A month into 2020, two months into my time in Korea, and barely a day into the year of the White Metal Rat – the appearance of a new post. The title reads (lunar) as I was recently made aware of the fact that the term “Chinese New Year” fails to take into account other countries that celebrate the holiday. Whether there are people who find this slighting or not I’m not particularly aware, but I thought I’d try out this alternate title since it simply and effectively elucidates the reason for the new year in the first place. And anyways, I love the moon.
I’m writing this after a long day compromised mostly of eating with my Korean family. All of my relatives, but especially my grandmother, seemed to want to urge me to eat as much food as I could; my plate was piled high with 갈비(Korean marinated ribs) and the largest pieces of orange I’ve ever seen were continuously being pushed between my fingers. I was so full that after an hour or so of eating I had to lie down and take a nap – which I did gladly. My grandparents live about an hour outside of Seoul, and I visit them every two weeks, if not more often. Whenever I come here and the family gathers the TV is perpetually on the background, and there’s always food and drink and someone occupying the massage chair they have in a corner of the living room. (I think I used it for about two hours today, in instalments. It’s extremely comfortable.) It all feels quintessentially Korean: eating, drinking, talking, lying around; there’s not much to do in the immediate vicinity so most of the time is spent at home, at least when I come to visit on weekends. When I’m here I feel an inarticulate melange of emotions – at home and content, both relaxed and restless; lazy and yet itching for something to do.
The latter feeling was dominant after eating so much today, so I ventured outside with my uncle for a walk around the park that lies at the edge of my grandparents’ apartment. South Korea, and especially the areas within and around Seoul, is populated with these towering complexes of apartments: they jut up and into the sky against the backdrop of blue days, and during the night, at such times as I’m writing, lights live on in certain of their flats. Through my window I can see several shining out at me across the park like the absent stars in the sky. The view is somewhat hazy, but it’s as if the constellations have moved from the heavens to the earth and are now present, if only in a mutated sense, before my eyes.
It’s hard for me to believe that I’m already nearly two months into my time here, and more than halfway through my first semester at the language course.

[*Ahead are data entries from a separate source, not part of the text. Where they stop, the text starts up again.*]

1. K3AlO3 (space group C2/m): r2SCAN meta-GGA ρ 2.66 g cm⁻³, formation energy ΔEcp relative to the most competing phases -20 meV/atom, cohesion energy 4.27 eV atom⁻¹
2. distorted 1T-niobium(IV) telluride: r²SCAN+rVV10 ρ 7.23 g cm⁻³, formation energy ΔEcp relative to the most competing phases -52 meV/atom, cohesion energy 4.47 eV atom⁻¹, density of states at the Fermi energy 0.37 per eV per atom; vs measured: density 7.6 g/cm³
3. La10Si8O3 (space group P6/mmm, No. 191): r2SCAN meta-GGA ρ 5.65 g cm⁻³, formation energy ΔEcp relative to the most competing phases 8 meV/atom, cohesion energy 5.54 eV atom⁻¹, density of states at the Fermi energy 0.50 per eV per atom
4. Aurivillius-phase strontium bismuth niobium oxide (space group Cmc21, No. 36): r2SCAN meta-GGA ρ 7.13 g cm⁻³, formation energy ΔEcp relative to the most competing phases -18 meV/atom, cohesion energy 5.69 eV atom⁻¹; vs measured: density 7.275 g/cm³ (from XRD lattice parameters)
5. ScIr3B (space group Pm-3m): r2SCAN meta-GGA ρ 15.05 g cm⁻³, formation energy ΔEcp relative to the most competing phases 92 meV/atom, cohesion energy 7.02 eV atom⁻¹, density of states at the Fermi energy 0.42 per eV per atom
6. rock-salt ThGe: r2SCAN meta-GGA ρ 8.95 g cm⁻³, formation energy ΔEcp relative to the most competing phases -157 meV/atom, cohesion energy 5.81 eV atom⁻¹, density of states at the Fermi energy 0.23 per eV per atom; vs measured: density 9.15 g/cm³ (NaCl type, pycnometry)
7. Ge5Te4Se (space group I4/mmm, No. 139): r²SCAN+rVV10 ρ 6.24 g cm⁻³, formation energy ΔEcp relative to the most competing phases 70 meV/atom, cohesion energy 3.34 eV atom⁻¹
8. SrAu2Al2 (space group I4/mmm, No. 139): r2SCAN meta-GGA ρ 8.29 g cm⁻³, formation energy ΔEcp relative to the most competing phases -18 meV/atom, cohesion energy 3.87 eV atom⁻¹, density of states at the Fermi energy 0.49 per eV per atom
9. Ta2Ni9Cu (space group P4/mmm, No. 123): r2SCAN meta-GGA ρ 11.41 g cm⁻³, formation energy ΔEcp relative to the most competing phases 14 meV/atom, cohesion energy 5.35 eV atom⁻¹, density of states at the Fermi energy 0.44 per eV per atom
10. scandium(III) oxide (space group R-3c, No. 167): r2SCAN meta-GGA ρ 3.92 g cm⁻³, formation energy ΔEcp relative to the most competing phases 37 meV/atom, cohesion energy 7.14 eV atom⁻¹; vs measured: Sc2O3 (Ia-3): density 3.86 g/cm³ (calculated theoretical (pore-free) density), cohesive energy 7.07 eV per atom (heats of formation)
11. hcp zinc metal (space group P63/mmc, No. 194), spin-unpolarized: r2SCAN meta-GGA ρ 7.57 g cm⁻³, cohesion energy 1.47 eV atom⁻¹, density of states at the Fermi energy 0.183 per eV per atom; vs measured: Zn (P63/mmc): cohesive energy 130.5 kJ/mol (heat of sublimation); Zn (hcp, P63/mmc): density 7133 kg/m³ (298 K)
12. Mg2InSbO6 (space group R3, No. 146): r2SCAN meta-GGA ρ 5.65 g cm⁻³, formation energy ΔEcp relative to the most competing phases -3 meV/atom, cohesion energy 4.79 eV atom⁻¹; vs measured: Mg2InSbO6 (rhombohedral Mg3TeO6 type, R-3): density 5.43 g/cm³ (X-ray density)
13. Zr2Ag3 (space group P4/nmm, No. 129): r2SCAN meta-GGA ρ 8.69 g cm⁻³, formation energy ΔEcp relative to the most competing phases 15 meV/atom, cohesion energy 4.08 eV atom⁻¹, density of states at the Fermi energy 0.31 per eV per atom
14. bismuth orthoniobate (space group Pnna, No. 52): r2SCAN meta-GGA ρ 7.24 g cm⁻³, formation energy ΔEcp relative to the most competing phases -38 meV/atom, cohesion energy 5.65 eV atom⁻¹; vs measured: BiNbO4 (phase not stated): density 7.297 g/cm³ (from XRD lattice parameters)
15. TiNi4P2 (space group P42/mnm, No. 136): r2SCAN meta-GGA ρ 7.09 g cm⁻³, formation energy ΔEcp relative to the most competing phases 15 meV/atom, cohesion energy 5.02 eV atom⁻¹, density of states at the Fermi energy 0.73 per eV per atom
16. ZrSb (space group P213): r2SCAN meta-GGA ρ 7.75 g cm⁻³, formation energy ΔEcp relative to the most competing phases 9 meV/atom, cohesion energy 4.92 eV atom⁻¹, density of states at the Fermi energy 0.44 per eV per atom
17. Ni2Ir (space group Cmcm, No. 63): r2SCAN meta-GGA ρ 14.39 g cm⁻³, formation energy ΔEcp relative to the most competing phases 47 meV/atom, cohesion energy 5.44 eV atom⁻¹, density of states at the Fermi energy 1.28 per eV per atom
18. NbRhSb (space group Pnma, No. 62): r²SCAN+rVV10 ρ 9.97 g cm⁻³, formation energy ΔEcp relative to the most competing phases 191 meV/atom, cohesion energy 5.53 eV atom⁻¹, density of states at the Fermi energy 0.32 per eV per atom
19. CdIn2GeN4 (space group Pmn21, No. 31): r2SCAN meta-GGA ρ 6.81 g cm⁻³, formation energy ΔEcp relative to the most competing phases -3 meV/atom, cohesion energy 3.72 eV atom⁻¹
20. ScTi4N5 (space group C2/m, No. 12): r2SCAN meta-GGA ρ 5.19 g cm⁻³, formation energy ΔEcp relative to the most competing phases 6 meV/atom, cohesion energy 6.66 eV atom⁻¹, density of states at the Fermi energy 0.35 per eV per atom
21. Fe3Co2Al3 (space group R3m): r2SCAN meta-GGA ρ 6.58 g cm⁻³, formation energy ΔEcp relative to the most competing phases 112 meV/atom, cohesion energy 4.53 eV atom⁻¹, density of states at the Fermi energy 0.31 per eV per atom
22. CaBi2 (space group Cmcm): r²SCAN+rVV10 ρ 8.30 g cm⁻³, formation energy ΔEcp relative to the most competing phases -15 meV/atom, cohesion energy 3.08 eV atom⁻¹, density of states at the Fermi energy 0.29 per eV per atom
23. MgZnS2 (space group P-4m2): r2SCAN meta-GGA ρ 3.03 g cm⁻³, formation energy ΔEcp relative to the most competing phases 31 meV/atom, cohesion energy 3.57 eV atom⁻¹
24. dolomite-type barium titanium borate: r2SCAN meta-GGA ρ 4.18 g cm⁻³, formation energy ΔEcp relative to the most competing phases -13 meV/atom, cohesion energy 6.64 eV atom⁻¹
25. ScZrN2 (space group R-3m): r2SCAN meta-GGA ρ 5.82 g cm⁻³, formation energy ΔEcp relative to the most competing phases 11 meV/atom, cohesion energy 6.92 eV atom⁻¹, density of states at the Fermi energy 0.24 per eV per atom
26. Sc5HfN5 (space group C2/m, No. 12): r2SCAN meta-GGA ρ 5.71 g cm⁻³, formation energy ΔEcp relative to the most competing phases 28 meV/atom, cohesion energy 6.56 eV atom⁻¹, density of states at the Fermi energy 0.28 per eV per atom
27. chalcopyrite BeSnAs2: r²SCAN+rVV10 ρ 5.24 g cm⁻³, formation energy ΔEcp relative to the most competing phases -77 meV/atom, cohesion energy 3.62 eV atom⁻¹
28. USc5C5 (space group C2/m, No. 12): r2SCAN meta-GGA ρ 5.39 g cm⁻³, formation energy ΔEcp relative to the most competing phases -11 meV/atom, cohesion energy 6.40 eV atom⁻¹, density of states at the Fermi energy 0.11 per eV per atom
29. CaCd(CO3)2 (space group R-3): r2SCAN meta-GGA ρ 3.81 g cm⁻³, formation energy ΔEcp relative to the most competing phases 0 meV/atom, cohesion energy 5.51 eV atom⁻¹
30. CaZn2As2 (space group P-3m1, No. 164): r2SCAN meta-GGA ρ 5.12 g cm⁻³, formation energy ΔEcp relative to the most competing phases -95 meV/atom, cohesion energy 2.96 eV atom⁻¹; vs measured: density 5.06 g/cm³ (CaAl2Si2 type, X-ray density, X-ray diffraction)
31. TiGe (space group Pnma, No. 62): r2SCAN meta-GGA ρ 6.28 g cm⁻³, formation energy ΔEcp relative to the most competing phases 35 meV/atom, cohesion energy 4.91 eV atom⁻¹, density of states at the Fermi energy 0.22 per eV per atom; vs measured: TiGe (orthorhombic, Pmm2): density 5.86 g/cm³
32. CuScSeS (space group C2/m, No. 12): r2SCAN meta-GGA ρ 4.65 g cm⁻³, formation energy ΔEcp relative to the most competing phases 1 meV/atom, cohesion energy 4.74 eV atom⁻¹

I feel like before I know it, my time here will be over. But so much has happened since I’ve arrived: in writing this post I’m only just easing myself back into writing, but soon – soon!! – I’ll write about how I’m finding the course, where I’ve been going and what I’ve been eating in more detail. People often ask me how I’m finding life here in Korea and whether it was what I expected or far from it. The honest answer is that it falls pretty much within the frame of what I had supposed it would be like: coming to Korea every summer for a month at a time has prepared me better than most who come here for the purpose of learning the language. And yet there are small things I’m realising about myself, and about others, through my time here; realisations that mostly occur in contexts different to those of family holidays, which explains why I hadn’t had them before.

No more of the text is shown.